Count every line below in which "magnetic" occurs, then give only the count.

Stored items
=== Section Start ===

Computed values

At the r²SCAN+rVV10 level, a free-standing (110) film of 8 cation layers cut from tetragonal (P42/nmc) ZrO2 (indexed on a 3.6 × 3.6 × 5.2 Å cell, with 2 × (O replaced by 2 F) on each face per 26 Å² cell) (remark: not checked against measurements) shows a parent bulk phase energy with the monoclinic (P21/c) bulk set to zero of 60.9 meV per cation.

Computed values

- HfO₂/SiO₂/Si₀.₇₅Ge₀.₂₅(001) (channel strained to Si), Si dangling bond (backed by two Si and one Ge) (charge -1; 0.1 Å into the Si0.75Ge0.25 from the Si0.75Ge0.25/SiO2 interface at the channel's upper face; nearest its centre are Si at 0.0 Å, Si at 2.4 Å and Si at 2.4 Å) in a stack: PBEsol on HSE06 geometries (remark: atoms' shifts narrowly missed their lab check; one small model of the interface; the alloy is an ordered stand-in) defect-induced initial-state Ge 2p CLS of a single atom at 3.8 Å from the centre of the defect -0.35 eV, defect-induced initial-state Ge 2p CLS of a single atom at 3.9 Å from the centre of the defect -0.35 eV, defect-induced initial-state O 1s CLS of a single atom at 4.0 Å from the centre of the defect -0.29 eV, mean initial-state Si 2p core-electron binding energy shift (ΔCEBE) induced by the defect on 2 atoms lying 4.0 Å from its centre -0.33 eV, defect-induced initial-state Si 2p CLS of a single atom at 4.1 Å from the centre of the defect -0.31 eV, defect-induced initial-state O 1s CLS of a single atom at 4.1 Å from the centre of the defect -0.16 eV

DFT results

Q: What does r2SCAN give for ZrPd2Zn [I4/mmm]?
A: The density of states within about 0.2 eV of the Fermi energy is 0.664 states/eV per atom, the mean Fermi velocity ⟨vF⟩ is 1.813 10⁵ m/s, the directionally averaged bare plasma frequency is 2.316 eV, the in-plane Drude plasma frequency is 2.307 eV, the free-carrier plasma energy in the c direction is 2.334 eV and the direction-averaged ρλ is 36.76 10⁻¹⁶ Ω m².

Task: estimate the PBEsol result for NbTiMo4 [P3m1].
Answer: elastic stiffness coefficient c44 105.5 GPa, directionally averaged bare plasma frequency 6.364 eV, in-plane Drude plasma frequency 6.531 eV, free-carrier plasma energy in the c direction 6.015 eV, direction-averaged ρλ 8.348 10⁻¹⁶ Ω m² and in-plane ρ0 × λ (⊥ c) 7.890 10⁻¹⁶ Ω m²

Q: What does PET-OMat-S (machine-learned potential) give for TaRuAs [F-43m] (+3% biaxial strain in the (111) plane)?
A: The energy relative to the unstrained structure is 23.97 meV per atom and the mean in-plane stress σ∥ (positive = tensile) is 7.077 GPa.

Q: What does HISS+SOC give for D022 tantalum trialuminide (+2% biaxial strain in the (001) plane)?
A: The density of states within about 0.2 eV of the Fermi energy is 0.102 states/eV per atom, the energy relative to the unstrained structure is 13.40 meV per atom and the mean in-plane stress σ∥ (positive = tensile) is 6.617 GPa.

{"compound": "a-InGaZnO4 at a low density of 5.24 g/cm³", "system": "Ga atom (bonded to 4 O; 1.80 Å from the defect) at an O vacancy (charge 0; the missing O was bonded to 2 Ga and 1 Zn; nearest metals Ga at 1.7 Å, Ga at 1.8 Å, Zn at 1.9 Å, Zn at 2.9 Å and Zn at 3.6 Å)", "method": "r2SCAN", "remark": "such values missed their lab check; a learned potential made the glass", "⁷¹Ga NMR quadrupolar coupling parameter C_Q [MHz]": -18.6, "asymmetry parameter η of the electric field gradient tensor": 0.83}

Simulation summary

When KF (space group Fm-3m) is calculated with r²SCAN, the CBM effective mass is 0.55 m_0.
When La_Al[0] in AlLaSi (space group I4₁md) (30 atoms per supercell, pure elements as reference) is calculated with MS2 (remark: doubtful: it includes the strain energy of another functional's geometry), the E_f is 2.51 eV.
When Au_Ni in NiCo₂Fe (space group P4/mmm) (x_Au = 12.5%) is calculated with GGA-PBEsol, the unit-cell parameter a is 3.503 Å, the c is 3.515 Å, the avg. dopant–NN distance (12 neighbors) is 2.551 Å and the relative variation of the volume per atom is 2.094 %.
We ran GGA-PBEsol on In_Rh in PtRhO₄ (space group Cmmm) (1/4 substitution) (remark: doubtful) and found that its ΔE_sub is -1.12 eV.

crystal, space group, system, theory, remark, result, lab value
ordered Al0.5Ga0.5N, P3m1, +1.2% uniaxial strain along [0001], DFT-PBEsol, -, electron effective mass 0.23 electron masses, -
Au2Pb intermetallic, Fd-3m, -1.5% biaxial strain in the (001) plane, EAM (force field), -, "energy relative to the unstrained cell 2.834 meV/atom; mean in-plane stress, positive in tension -1.459 GPa", -
LaBi2O4Cl, P4/mmm, -0.5% biaxial strain in the (001) plane, DFT-HSE06, -, computed smallest direct gap 2.779 eV; hole mass (harmonic mean over directions) 0.921 m_e; median energy of the optical transitions 7.512 eV, "unstrained LaBi2O4Cl (P21/c): band gap = 2.79 eV (powder, optical absorption edge)"
Co3Fe2Pt intermetallic, P3m1, -, DFT-PBEsol, -, transverse speed of sound in a polycrystal 2.347 km/s; elastic Debye temperature 346.4 K, -
Au2CdTe2, P21/m, on the lattice of In2CdTe2, DFT-PBEsol, -, density of states within about 0.2 eV of the Fermi level 0.659 states/eV per atom, -
iron cobalt boride FeCo2B, Pnma, +2.4% biaxial strain in the (010) plane, DFT-PBEsol, -, "density of states within about 0.4 eV of the Fermi level 0.932 states/eV per atom; spin polarisation near the Fermi level -49.31 %; largest spin moment on one atom 2.378 μB; energy relative to the unstrained cell 9.007 meV/atom; mean in-plane stress, positive in tension 6.628 GPa", -
Ti3Ta7 intermetallic, C2/m, -, DFT-PBEsol, -, volume 17.2 Å³ per atom, -
copper uranium oxide Cu4UO5, I4/m, -, DFT-PBEsol, -, formation energy -1.23 eV per atom, -
HfZrAg intermetallic, P4/mmm, -, RPA@r²SCAN, -, formation energy -0.10 eV per atom, -
Na2TeF6, P-31m, P-31m order with 33% unlike pairs, SOGGA, -, median energy of the optical transitions 5.227 eV, -
Ta4C3P, R-3m, -, PET-OMat-S (machine-learned potential), -, shear modulus (Hill average) 123.5 GPa; Young's modulus (Hill average) 319.1 GPa; elastic constant C11 427.7 GPa; elastic constant C12 135.6 GPa; elastic constant C13 188.9 GPa; elastic constant C33 421.7 GPa, -
Li4In2Al2Se3S5, P1, -0.5% biaxial strain in the (100) plane, DFT-PBEsol, -, "energy relative to the unstrained cell 0.343 meV/atom; mean in-plane stress, positive in tension -0.414 GPa", -
2H-niobium disulfide, -, -, DFT-r2SCAN, -, density of states within about 0.2 eV of the Fermi level 0.887 states/eV per atom, -
Mg2Cd3ZnO6, P2/m, -1.5% uniaxial strain along [010], DFT-PBEsol, doubtful: the gap is so narrow that the bands may be inverted, hole mass (harmonic mean over directions) 0.764 m_e, -
Fe3Co3Pt2 intermetallic, P4mm, -, EAM (force field), doubtful: it relaxed to a cell whose proportions differ from the given one's by over 8%, volume 11.9 Å³ per atom, -
vanadium titanium niobium sulfide VTiNbS6, R3, -, r²SCAN+D3(BJ), -, magnetic moment 0.20 μB per atom, -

DFT results

Task: estimate the HSE result for Mg2ZnTe2S (Cmc21).
Answer: volume 28.2 Å³/atom

Q: What does HSE give for ullmannite-type IrSbSe (P213)?
A: The calculated band gap is 1.91 eV.

Q: What does HSE give for Cu2 Na1 P1 Se4 (I-42m)?
A: The calculated least direct gap is 2.12 eV.

Task: estimate the r²SCAN result for Ga3 Zn1 Zr4 (Pmm2).
Answer: energy of formation -0.60 eV/atom

Task: estimate the r²SCAN result for the (11-1) face of Ge1 N3 P1 (P21) (remark: may be polar).
Answer: surface energy 1.77 J/m2

Task: estimate the r²SCAN result for V5Ge3 (I4/mcm).
Answer: volume 13.8 Å³/atom
Measurements on V5Ge3 (P63/mcm) find a volume of 14.23 Å³/atom (diffraction).

Task: estimate the r2SCAN+U result for MnVO3-II.
Answer: largest atomic moment 4.14 μB, magnetisation 0.00 T and lead of parallel spins over the best other order -10 meV per magnetic atom

Task: estimate the r²SCAN result for GdMnO3 (Pnma).
Answer: net moment 0.60 μB/atom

We ran GGA-PBE on tetragonal Ti-Ta-Al compound Ti3Ta2Al15 in I4/mmm and found that its D_calc is 4.74 g cm⁻³, its decomposition energy (negative if stable) is 0 meV per atom, its cohesive energy of the solid is 4.55 eV/atom and its total DOS at the Fermi energy is 0.30 per eV per atom.
When cubic Cu-Ti-Ga compound Cu2TiGa in Fm-3m is calculated with PBEsol, Reuss's bound at 300 K, the Reuss-averaged bulk modulus at 300 K (PBEsol) is 144 GPa.
When monoclinic Ag9Ge2O8I in C2/m is calculated with r²SCAN, the average volume per atom is 16.6 Å^3/atom.
We ran HSE06+D3 on tetragonal ordered Hg0.5Cd0.5Se in P-4m2 and found that its theoretical electronic band gap is 0.69 eV.
We ran r²SCAN on CdZnSe2 in P-4m2 and found that its formation energy from the elements is -0.79 eV/atom.
When tetragonal lanthanum nickel silicide (LaNi9Si2) in I41/amd is calculated with r²SCAN, the D_calc is 8.14 g cm⁻³, the decomposition energy (negative if stable) is -30 meV per atom, the cohesive energy of the solid is 5.03 eV/atom and the total DOS at the Fermi energy is 0.54 per eV per atom.
When rhombohedral InPa(BO3)2 in R-3 is calculated with HSE, the theoretical minimum direct band gap is 3.76 eV.
When orthorhombic cesium chromium chloride (Cs2CrCl4) in Cmce is calculated with r2SCAN+rVV10, the D_calc is 3.53 g cm⁻³, the decomposition energy (negative if stable) is -14 meV per atom and the cohesive energy of the solid is 3.54 eV/atom.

Calculated properties

Within r2SCAN+U, LiFeCl4 (Fdd2) is found to have a density of 2.75 g/cm3 and a decomposition energy (negative if stable) of 48 meV per atom.

VS (P63/mmc) was studied in r2SCAN+rVV10, where its density equals 4.46 g/cm3, its decomposition energy (negative if stable) equals -101 meV per atom and its cohesion energy equals 5.34 eV/atom. Experiment gives VS (P63/mmc) a density of 4.89 g/cm³ (hexagonal, theoretical density).

Within r2SCAN, cubic lithium tantalum nitride (LiTaN$_{2}$) (Fd-3m) is found to have a density of 8.65 g/cm3, a decomposition energy (negative if stable) of 52 meV per atom and a cohesion energy of 6.00 eV/atom.

Within r2SCAN, tetragonal Ni-Be compound Ni$_{3}$Be (P4/mmm) (no spin) is found to have a density of 8.07 g/cm3, a cohesion energy of 4.61 eV/atom and an electronic density of states at the Fermi level N(E$_{F}$) of 1.039 per eV per atom.

Within PBE, orthorhombic gadolinium iridium boride (GdIr$_{2}$B$_{2}$) (Fddd) is found to have a density of 12.57 g/cm3, a decomposition energy (negative if stable) of -62 meV per atom, a cohesion energy of 6.91 eV/atom and an electronic density of states at the Fermi level N(E$_{F}$) of 0.50 per eV per atom.

orthorhombic rubidium copper vanadium sulfide (RbCu$_{2}$VS$_{4}$) (Ama2) was studied in r2SCAN, where its density equals 3.54 g/cm3, its decomposition energy (negative if stable) equals -19 meV per atom and its cohesion energy equals 4.11 eV/atom.

Within r2SCAN, tetragonal Ba$_{3}$Lu$_{2}$O$_{5}$S (P4/mmm) is found to have a density of 6.86 g/cm3, a decomposition energy (negative if stable) of 19 meV per atom and a cohesion energy of 6.11 eV/atom.

Within r2SCAN, cubic barium manganese technetium oxide (Ba$_{2}$MnTcO$_{6}$) (Fm-3m) is found to have a density of 6.95 g/cm3, a decomposition energy (negative if stable) of 72 meV per atom, a cohesion energy of 5.51 eV/atom and an electronic density of states at the Fermi level N(E$_{F}$) of 0.32 per eV per atom.

Within r2SCAN, monoclinic AuICl (C2/c) is found to have a density of 5.58 g/cm3, a decomposition energy (negative if stable) of 36 meV per atom and a cohesion energy of 2.21 eV/atom.

trigonal lithium zinc sulfide (Li$_{2}$ZnS$_{2}$) (P3m1) (no spin) was studied in r2SCAN, where its density equals 2.88 g/cm3 and its cohesion energy equals 3.36 eV/atom.

cubic TiSnO$_{3}$ was studied in r2SCAN+rVV10, where its density equals 5.98 g/cm3, its decomposition energy (negative if stable) equals 194 meV per atom and its cohesion energy equals 5.81 eV/atom.

Within r2SCAN+rVV10, rhombohedral rubidium cadmium arsenide (RbCd$_{4}$As$_{3}$) (R-3m) is found to have a density of 5.90 g/cm3, a decomposition energy (negative if stable) of -9 meV per atom and a cohesion energy of 2.25 eV/atom.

First-principles data

| Crystal | Space group | Case | Method | Remark | Relative energy E_rel (FM-initialized state taken as zero) [meV per Ni atom] |
|---|---|---|---|---|---|
| cubic Ag3CdNiSe4 | P-43m, No. 215 | AFM stacking of FM (111) layers | DFT (PBE) | doubtful | 2.14 |
| orthorhombic PdNi | Pmmn, No. 59 | non-spin-polarized | DFT (r2SCAN) | doubtful: it includes the strain energy of another functional's geometry | 188.8 |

Simulation summary

WTi3CN (Amm2) | DFT (PBEsol) | formation energy per atom -0.89 eV per atom
AlAuO<sub>2</sub> (#33) | DFT (PBEsol) | formation energy per atom -1.62 eV per atom
HgCdMg<sub>3</sub>SeTe<sub>4</sub> (#8) | DFT (PBEsol) | formation energy per atom -0.63 eV per atom
NaYSTe (#160) | PET-MAD-S 1.6 (machine-learned potential) | formation energy per atom -1.81 eV per atom
TiHf<sub>3</sub>N<sub>4</sub>Br<sub>4</sub> (#6) | DFT-LDA (remark: doubtful: it includes the strain energy of another functional's geometry) | formation energy per atom -2.18 eV per atom
Al<sub>4</sub>GaN<sub>5</sub> (#82) | r2SCAN+D3(BJ) (remark: doubtful: it includes the strain energy of another functional's geometry) | formation energy per atom -1.46 eV per atom
rhombohedral Al2BiSe (R-3m, No. 166) | DFT (r2SCAN) | formation energy per atom -0.08 eV per atom
SnAl<sub>3</sub>Ru<sub>4</sub> (#47) | DFT (r2SCAN) | formation energy per atom -0.54 eV per atom
LaSF (R-3m) | PET-MAD-S 1.6 (machine-learned potential) | formation energy per atom -3.39 eV per atom
AlIn<sub>4</sub>Sb<sub>5</sub> (#160) | r2SCAN+rVV10+SOC | formation energy per atom -0.20 eV per atom
GaAlLi<sub>2</sub>I<sub>8</sub> (#5) | PET-OMat-S (machine-learned potential) | formation energy per atom -0.96 eV per atom
SnCuPtMg (#216) | RPA@r2SCAN | formation energy per atom -0.45 eV per atom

PBE predicts that HfTi3O8 in P2/m (-2.4% biaxial strain in the (001) plane) has a strain energy per atom of 12.69 meV atom⁻¹ and a direction-averaged in-plane stress σip (positive for tension) of -7.450 GPa.

rVV10 predicts that zirconium(IV) telluride in P6_3/mmc has an E − E_1T of 115.5 meV atom⁻¹.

=== Section End ===

# RESPONSE AREA:
2